Installations by architects embody or even foreshadow the "cutting edge" of architecture by allowing for design experimentation. Freed from the mandates of function, clients, building regulations and market-driven budgets, installations offer architects an opportunity to foreground questions that are part of the theoretical and cultural context of architecture. Through installations, architects have engaged in critical, often controversial issues, explored the effects of built work, and advanced the experimental edge of construction in ways that conventionally commissioned buildings cannot. Installations are quick sketches or studies for new, potentially enduring visions of the world.

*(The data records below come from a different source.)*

{"compound": "Mo(110) surface with a 1/2 ML (2×1) oxygen overlayer in threefold sites", "system": "C atom (in C2H5; bonded to 2 H and C, and to 2 Mo of the surface) of reacted GaEt3 (split into C4H10Ga (on O) and C2H5 (on Mo)), coverage 0.89 per nm²", "method": "RPBE ΔSCF on r2SCAN+rVV10 geometries", "remark": "not checked against measurements; other products may be lower", "core-level C 1s binding-energy shift (relative to C bonded to 2 H, C and Ga in gaseous GaEt3, after adding the adsorbate-free surface's work function) [eV]": -0.88}
{"compound": "gas-phase abstraction Cu(acac)2 + H → Cu(CH3C(O)CHC(CH2)O)(acac) + H2", "system": "acac: acetylacetonate", "method": "ωB97M-V//ωB97X-D3(BJ)", "remark": "this method missed its lab check on transition metals' reaction enthalpies", "molar reaction enthalpy Δ_rH at T = 298 K [kJ mol⁻¹]": -35.2, "reaction Gibbs free energy (T = 100 °C, p = 1 bar) [kJ mol⁻¹]": -45.8, "reaction Gibbs free energy (T = 200 °C, p = 1 bar) [kJ mol⁻¹]": -49.1, "reaction Gibbs free energy (T = 300 °C, p = 1 bar) [kJ mol⁻¹]": -52.5, "reaction Gibbs free energy (T = 400 °C, p = 1 bar) [kJ mol⁻¹]": -56.1}
{"compound": "monoclinic O2Zr", "space_group": "P21/c", "system": "oxygen divacancy, charge +1, spin 1/2, on the O site with 4 Zr at a mean 2.21 Å and the O site with 3 Zr at a mean 2.09 Å, about C1 symmetry, nucleus: Zr with 6 O at 2.05 to 2.18 Å, 4.14 Å from the atom with the most spin", "method": "DD-PBE0 on HSE06 geometries", "remark": "hardly checked against measurements for such a metal; much of the isotropic part may be the PAW potential's error; the isotropic part is numerically unsure by about 3 MHz; the orbital term is left out, and may be large; the isotropic part lacks core polarization", "⁹¹Zr isotropic hyperfine coupling constant [MHz]": -50.8}
{"compound": "MgO", "system": "tin-on-magnesium substitution, in its lowest form at each charge", "method": "HSE06", "remark": "not checked against measurements", "triply degenerate eigenvalue of the elastic dipole tensor (q = 0, > 0 for dilatation of the crystal) [eV]": 18.0}
{"compound": "α-cristobalite SiO2(101) with 4.9 single silanols per nm²", "system": "reaction O-HfCl3* + tBuOH → O-HfCl2(OtBu)* + HCl (co-reactant's ligand exchange; following O-H* + HfCl4 → O-HfCl3* + HCl; the grafted Hf is bonded to one O and one OH of the surface), 1.63 nm² cell", "method": "transition-state theory on r2SCAN+rVV10", "remark": "this method missed its lab check on barriers; the products lie above the transition state", "common logarithm of the rate constant in s⁻¹ for the adsorbed reactant to cross the barrier at 100 °C": 2.6, "common logarithm of the rate constant in s⁻¹ for the adsorbed reactant to cross the barrier at 200 °C": 4.6, "common logarithm of the rate constant in s⁻¹ for the adsorbed reactant to cross the barrier at 300 °C": 6.0, "common logarithm of the rate constant in s⁻¹ for the adsorbed reactant to cross the barrier at 400 °C": 6.9}
{"compound": "process VF(g) + e⁻ → V⁺(g) + F(g) + 2e⁻", "method": "B2GP-PLYP-D3(BJ)//ωB97X-D3(BJ)", "remark": "not checked against measurements", "thermodynamic energy threshold E_thr at 0 K [eV]": 12.15}
{"compound": "amorphous mixed oxide of indium, gallium and zinc in the atomic proportions 2:1:2", "system": "In atom (neighbours O at 2.11, 2.19, 2.24, 2.26 and 2.27 Å; H at 1.86 Å; nearest metal In at 3.26 Å; 1.86 Å from the defect) at interstitial H (charge -1; as H on metal; nearest metals In at 1.9 Å, In at 2.0 Å, Zn at 3.1 Å, Zn at 3.3 Å and Zn at 3.5 Å)", "method": "HSE06 on r2SCAN geometries", "remark": "such values missed their lab check, which had only other elements; a learned potential made the glass; usually not the lowest form at this charge; includes a lasting rearrangement of the glass; the sign means little, as η is near 1", "nuclear quadrupole interaction constant C_Q(¹¹⁵In) [MHz]": 124, "EFG asymmetry parameter η": 0.91}
{"compound": "gas-phase ion-pair formation e⁻ + RhCp(CO)(N2) → Rh(CO)(N2)⁺ + Cp⁻ + e⁻", "method": "B2GP-PLYP-D3(BJ)//ωB97X-D3(BJ)", "remark": "not checked against measurements", "thermodynamic energy threshold E_thr at 0 K [eV]": 9.51}
{"compound": "gas-phase dissociation GeMe2I⁺ → GeMe2 + I⁺", "method": "ωB97M-V//ωB97X-D3(BJ)", "remark": "not checked against measurements; a structure keeps a stray imaginary mode", "fragmentation energy at 0 K [eV]": 5.34}
{"compound": "bare NiSi(010), in the setting Pnma, whose b is the shortest axis", "system": "Cl atom (bonded to Mo, and to Si of the surface) of intact adsorbed MoO2Cl2, coverage 0.89 per nm²", "method": "r2SCAN+rVV10", "remark": "the thin slab distorts; the surface is metastable, as it has a lower form", "bond distance R(Cl–Mo) [angstrom]": 2.65, "bond length between adsorbate Cl and surface Si [angstrom]": 2.17, "height above the topmost non-hydrogen atom of the adsorbate-free surface [angstrom]": 2.1}
{"compound": "the gas-phase ion-pair formation e⁻ + NBr → N⁺ + Br⁻ + e⁻", "method": "B2GP-PLYP-D3(BJ)//ωB97X-D3(BJ)", "remark": "not checked against measurements", "thermodynamic energy threshold E_thr at 0 K [eV]": 13.30}
{"compound": "hexagonal wurtzite Al0.67Sc0.33N with a cation-site Ca fraction of 2.08% and an anion-site O fraction of 2.08%", "system": "stress-free, one quasi-random Al31Sc16CaN47O cell", "method": "LDA", "remark": "not checked against measurements", "lattice parameter a [angstrom]": 3.263, "c [angstrom]": 4.903}
{"compound": "S at the Σ3 (112)[1-10] symmetric tilt grain boundary in fcc Ir", "system": "one solute atom per 0.72 nm²", "method": "PBEsol", "remark": "only its sign in r2SCAN was checked against measurements", "ΔW_sep per solute atom (Rice-Wang), as-cleaved solute site, negative for embrittlement [eV]": -2.20}
{"compound": "clean Ru(0001)", "system": "reaction [C6H13S]* + Ru(EtCp)2 → EtCp* + [C6H13S]Ru(EtCp) (Ru(EtCp)2 = bis(ethylcyclopentadienyl)ruthenium) at a full inhibitor layer of hexanethiol (bound by HexSH → C6H13S* + ½ H2; 5.7 per nm²), 1.57 nm² cell, gas at 10 Pa", "method": "transition-state theory on optB88-vdW//r2SCAN+rVV10", "remark": "not checked against measurements; an inhibitor lifts off the surface, over an unknown barrier; from a constrained structure, not a true saddle; the final products' energy is unknown; with estimated vibrations", "log10 of the net turnover frequency in s⁻¹ at 150 °C, neglecting competing reactions": -78.1, "log10 of the net turnover frequency in s⁻¹ at 250 °C, neglecting competing reactions": -63.5, "log10 of the net turnover frequency in s⁻¹ at 350 °C, neglecting competing reactions": -53.5}
{"compound": "freestanding (110)-oriented tetragonal Hf0.5Zr0.5O2 (P42/nmc) thin film with a thickness of 6 cation layers", "system": "indexed on a 3.6 × 3.6 × 5.2 Å cell, Hf and Zr in alternate planes, with 1 × (O replaced by NH) on each face per 26 Å² cell", "method": "HSE06 on r2SCAN+rVV10 geometries", "remark": "not checked against measurements; it may have no barrier to the lower form; sensitive to the arrangement of H; only metastable; the k-mesh can miss a band edge", "mean ionization potential (IP) of the top and bottom surfaces [eV]": 6.30, "E_ea averaged over the two sides [eV]": 2.30, "calculated band-gap energy (counting any surface states) [eV]": 4.00}
{"compound": "cleavage of the ZrF2Cl–F bond in gas-phase ZrF3Cl", "method": "B2GP-PLYP-D3(BJ)//ωB97X-D3(BJ)", "remark": "not checked against measurements", "energy required to break the bond at T = 0 K [eV]": 6.63}
{"compound": "the reaction CH3CH* → CH2CH* + H* on Si-terminated tetragonal WSi2(112)", "method": "harmonic transition-state theory on RPBE//rev-vdW-DF2", "remark": "the surface itself rearranges", "base-10 logarithm of the forward reaction rate constant in s⁻¹ at 200 °C": 1.7, "base-10 logarithm of the forward reaction rate constant in s⁻¹ at 300 °C": 3.6, "base-10 logarithm of the forward reaction rate constant in s⁻¹ at 400 °C": 5.0}
{"compound": "Al(111) with one Al atom 4.7 Å below the surface replaced by Mg", "method": "rev-vdW-DF2", "height h of Mg above the top atoms of the bare surface [angstrom]": -4.71, "Mg offset from the lattice site [angstrom]": 0.01, "closest magnesium–aluminum contact distance [angstrom]": 2.87, "atoms-in-molecules (AIM) charge of magnesium [e]": 1.44, "largest atomic displacement in the host lattice [angstrom]": 0.06}
{"compound": "aqueous species Ru(C2H3N3)2(H2O)4³⁺", "system": "octahedral, doublet, ligand bound by 2 ring N, protonated at ring N ×2; ligand, in any protonation state: 1,2,4-triazole", "method": "B3LYP-D4/C-PCM with no outer waters", "O–H bond length of the H with the most positive partial charge [angstrom]": 0.973, "E_ZPE [kJ mol⁻¹]": 599.7, "ruthenium coordination number (CN)": 6}
{"compound": "HCl* on Al-terminated Al3Ta(110)", "method": "RPBE//rev-vdW-DF2", "remark": "the same calculation in rev-vdW-DF2 missed its lab check", "ΔE_ads (negative for stable adsorption) [eV]": -0.05}
{"compound": "GaInO4Zn", "space_group": "P2/m", "system": "tin-on-indium substitution complexed with a zinc-on-gallium antisite defect, Ga and Zn ordered in rows, charge +1, spin 1/2, on the In site with 6 O at a mean 2.19 Å, about Cs symmetry, nucleus: Ga with 5 O at 1.89 to 2.00 Å, 1.94 Å from the atom with the most spin", "method": "DD-PBE0 on HSE06 geometries", "⁶⁹Ga nuclear quadrupole coupling eQV_zz/h [MHz]": 23.7, "net unpaired spin inside the atomic Voronoi polyhedron [electrons]": -0.011}
{"compound": "otherwise H-covered Si(001)-2×1", "system": "reaction SiHCl3(g) → SiHCl2* + Cl* (dissociative adsorption; SiHCl2 goes to the Ge atom and Cl to the Si atom) at the two atoms of one dimer (bare Si and bare Ge), 2.36 nm² cell", "method": "RPBE//r2SCAN+rVV10", "remark": "not checked against measurements", "adsorption energy of the reactant before it reacts (negative values mean binding) [eV]": 0.16, "reaction energy ΔE, separated reactants → product [eV]": -1.22}
{"compound": "gaseous Fe(CO)(NO)2", "system": "name: carbonyldinitrosyliron", "method": "r2SCAN-D4//ωB97X-D3(BJ)", "remark": "not checked against measurements", "IE_v [eV]": 8.03, "ionization energy (adiabatic) [eV]": 7.79, "electron affinity (vertical) [eV]": 1.55, "AEA [eV]": 1.76, "VDE of the anion [eV]": 1.75}
{"compound": "hydroxylated h-La2O3(0001) (10.0 OH nm⁻²)", "system": "band of the O-H stretch of weakly hydrogen-bonded OH bonded to three La (one mode per cell), 1.2 nm² cell", "method": "PBEsol", "remark": "not checked against measurements; one of several forms of this termination; rough, from few k-points", "sum of the two in-plane components of the infrared intensity per cell [km/mol]": 61}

The book focuses on installations by architects that contribute to theoretical discussions about architecture and the built environment and examines this work as a group. In contrast to built works of architecture, which must necessarily be many things to many people, installations generally focus ona specific issue in the field of architecture. By examining this body of work as a whole, we can better consider how it contributes to a range of critical topics in architecture. Although an extensive list of installations will be included as an appendix, the book is not meant to be a survey but rather a series of investigations framed around major issues facing the discipline today. We will argue that these themes — body, tectonics, nature, public space, memory, and domesticity — raise important questions for the field as a whole and cover critical conversations within architecture today. Each chapter analyzes in depth a number of exemplary projects that articulate critical questions, and includes additional ones as references to create constellations of work that share similar theoretical ideas. Through a process of layering, patterns in the discussions emerge and are brought forward for reflection in the postscript.
While the essays draw on current theoretical debates, the authors are careful to avoid specialized jargon in order to make the text accessible and enjoyable. The book is oriented to both a general audience interested in architecture and art, and to design professionals. We also anticipate that the essays will attract a wider readership from art history, museum and cultural studies, gender studies, and human geography (in terms of issues relating to public spaces). As conceived, the book is intended to link the academic community with the architectural community by demonstrating how architects have been advancing a set of shared issues through installation work. This book is directed towards making installations more available, understandable, and relevant to these different audiences, by showing how they bridge disciplines and are a unique and provocative tool in thinking about the built environment.
This book complements the literature on contemporary architecture and its relationship to theory and practice. While several exhibition catalogues place the practice of installation within current architectural preoccupations, there is still no book that looks at this phenomenon in its larger historical and theoretical context. Building Questions: Installations by Architects proposes to fill this gap by focusing thematically on this emerging and exciting practice.